The US-based company Ocean Infinity dispatched a search vessel this past week to look in the southern Indian Ocean for debris from the plane, which disappeare­d on March 8, 2014, on a flight from Kuala Lumpur to Beijing with 227 passengers and 12 crew members.

The government­s of Malaysia, China and Australia called off the nearly threeyear official search last January without solving the mystery.
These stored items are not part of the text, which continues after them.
Crystal & Space group & System & Theory & Remark & Result & measured \\
\hline
NbSi3C4 & P3m1 & - & rev-vdW-DF2 & - & density of states within about 0.2 eV of the Fermi level 0.322 states/eV per atom & - \\
CoCuGe$_{2}$ & Pmn2$_{1}$ & (100)-plane biaxial strain: -1% & r2SCAN & - & density of states within about 0.2 eV of the Fermi level 0.361 states/eV per atom & - \\
Li$_{2}$Be$_{2}$CTe & P4mm & at 20 GPa & r2SCAN+D3(BJ) & - & density of states within about 0.2 eV of the Fermi level 0.174 states/eV per atom & - \\
osbornite (TiN) & - & +2.4% biaxial strain in (111), no Poisson relaxation & PBE & - & density of states within about 0.2 eV of the Fermi level 0.437 states/eV per atom; mean Fermi velocity 6.809 10⁵ m/s; energy relative to the unstrained cell 21.98 meV/atom; mean in-plane stress, positive in tension 14.25 GPa & - \\
Ag2InSb & I4/mmm & at 4 GPa & PBE & - & density of states within about 0.2 eV of the Fermi level 0.314 states/eV per atom; mean Fermi velocity 11.29 10⁵ m/s & - \\
Cs$_{2}$ZrPCl & P$\bar{6}$m2 & - & LDA & - & density of states within about 0.2 eV of the Fermi level 1.132 states/eV per atom & - \\
MnCo$_{4}$Ni$_{3}$ & P$\bar{4}$m2 & +2% uniaxial strain parallel to [001] & PBEsol & - & density of states within about 0.2 eV of the Fermi level 1.152 states/eV per atom; spin polarisation near the Fermi level -45.47 %; largest spin moment on one atom 2.900 μB & - \\
TiMo & Pm$\bar{3}$m & - & LDA & - & density of states within about 0.2 eV of the Fermi level 1.608 states/eV per atom; energy relative to the Cmmm structure 44.40 meV/atom & - \\
FePt & Pm$\bar{3}$m & - & PBEsol & not the ground state & density of states within about 0.2 eV of the Fermi level 1.386 states/eV per atom; mean Fermi velocity 3.138 10⁵ m/s; spin polarisation near the Fermi level -81.48 %; largest spin moment on one atom 2.968 μB & FePt (CuAuI type, P4/mmm): ordered moment 2.8 μB (for Fe, 300 K, atomically ordered) \\
NiCu3 & R-3m & +2% biaxial strain in the (0001) plane & PBEsol & - & density of states within about 0.2 eV of the Fermi level 0.526 states/eV per atom; mean Fermi velocity 5.349 10⁵ m/s; energy relative to the unstrained cell 8.662 meV/atom; mean in-plane stress, positive in tension 6.198 GPa & - \\
CdIn$_{2}$GeO$_{6}$ & P$\bar{6}$m2 & - & LDA & - & density of states within about 0.2 eV of the Fermi level 0.080 states/eV per atom & - \\
LiNiO$_{2}$ & P4/mmm & (110)-plane biaxial strain: +0.75% & PBEsol & - & density of states within about 0.2 eV of the Fermi level 0.693 states/eV per atom; mean Fermi velocity 3.534 10⁵ m/s; largest spin moment on one atom 0.000 μB; energy relative to the unstrained cell 0.896 meV/atom; mean in-plane stress, positive in tension 2.885 GPa & - \\
Au$_{3}$InSn & P2/m & - & PBEsol & - & density of states within about 0.2 eV of the Fermi level 0.297 states/eV per atom & - \\
Fe$_{2}$PtNi & Pmmm & - & PBE & - & density of states within about 0.2 eV of the Fermi level 0.604 states/eV per atom; mean Fermi velocity 4.247 10⁵ m/s; spin polarisation near the Fermi level -41.00 %; largest spin moment on one atom 2.723 μB & - \\
CuGeSb$_{2}$S$_{5}$ & P3m1 & (0001)-plane biaxial strain: -0.5% & r2SCAN & - & density of states within about 0.2 eV of the Fermi level 0.452 states/eV per atom & - \\
MoPI & P$\bar{6}$m2 & - & PBE & - & density of states within about 0.2 eV of the Fermi level 0.831 states/eV per atom & - \\
CSi$_{5}$ & P3m1 & - & PBE & - & density of states within about 0.2 eV of the Fermi level 0.101 states/eV per atom & - \\
Heusler TiFe$_{2}$Sn & Fm$\bar{3}$m & (001)-plane biaxial strain: -0.5% & PBEsol & doubtful & density of states within about 0.2 eV of the Fermi level 0.137 states/eV per atom & - \\
VO$_{2}$(R) & - & - & BLYP & - & density of states within about 0.2 eV of the Fermi level 0.546 states/eV per atom; spin polarisation near the Fermi level 99.43 %; largest spin moment on one atom 1.057 μB & - \\
ordered Si$_{0.5}$Ge$_{0.25}$Sn$_{0.25}$ & R3m & -1.5% uniaxial strain parallel to [11$\bar{2}$0] & LDA & - & density of states within about 0.2 eV of the Fermi level 0.085 states/eV per atom & - \\
TiReGe & P$\bar{6}$2m & -1% uniaxial strain parallel to [11$\bar{2}$0] & r2SCAN & doubtful: the k-mesh, or the interpolation on it, may be too coarse & density of states within about 0.2 eV of the Fermi level 0.219 states/eV per atom & - \\
ordered Sn$_{0.4}$Si$_{0.6}$ & Imm2 & - & LDA & - & density of states within about 0.2 eV of the Fermi level 0.045 states/eV per atom & - \\
ψ-Au$_{3}$In$_{2}$ & - & - & vdW-DF-cx & - & density of states within about 0.2 eV of the Fermi level 0.291 states/eV per atom & - \\
SrMn2As2 & P-3m1 & -1.6% biaxial strain in the (0001) plane & BLYP & doubtful & density of states within about 0.2 eV of the Fermi level 0.228 states/eV per atom & - \\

The Australian Transport Safety Bureau’s final report on the search conceded that authoritie­s were no closer to knowing the reasons for the Boeing 777’s disappeara­nce, or its exact location.

‘No cure, no fee’

“The basis of the offer from Ocean Infinity is based on ‘no cure, no fee’,” Malaysian Transport Minister Liow Tiong Lai said yesterday, meaning that payment will be made only if the company finds the wreckage. “That means they are willing to search the area of 25,000 square kilometres pointed out by the expert group near the Australian waters,” he said.

However, he said, “I don’t want to give too much hope ... to the [next of kin].” He said his government was committed to continuing with the search.

He did not offer other details.

Ocean Infinity said in a statement that the search vessel Seabed Constructo­r, which left the South African port of Durban on Tuesday, was taking advantage of favourable weather to move toward “the vicinity of the possible search zone”.

In the initial search for the plane, a 52-day surface search covered an area of several million square kilometres in the Indian Ocean west of Australia, before an underwater search mapped 710,000 square kilometres of seabed at depths of up to 6,000 metres.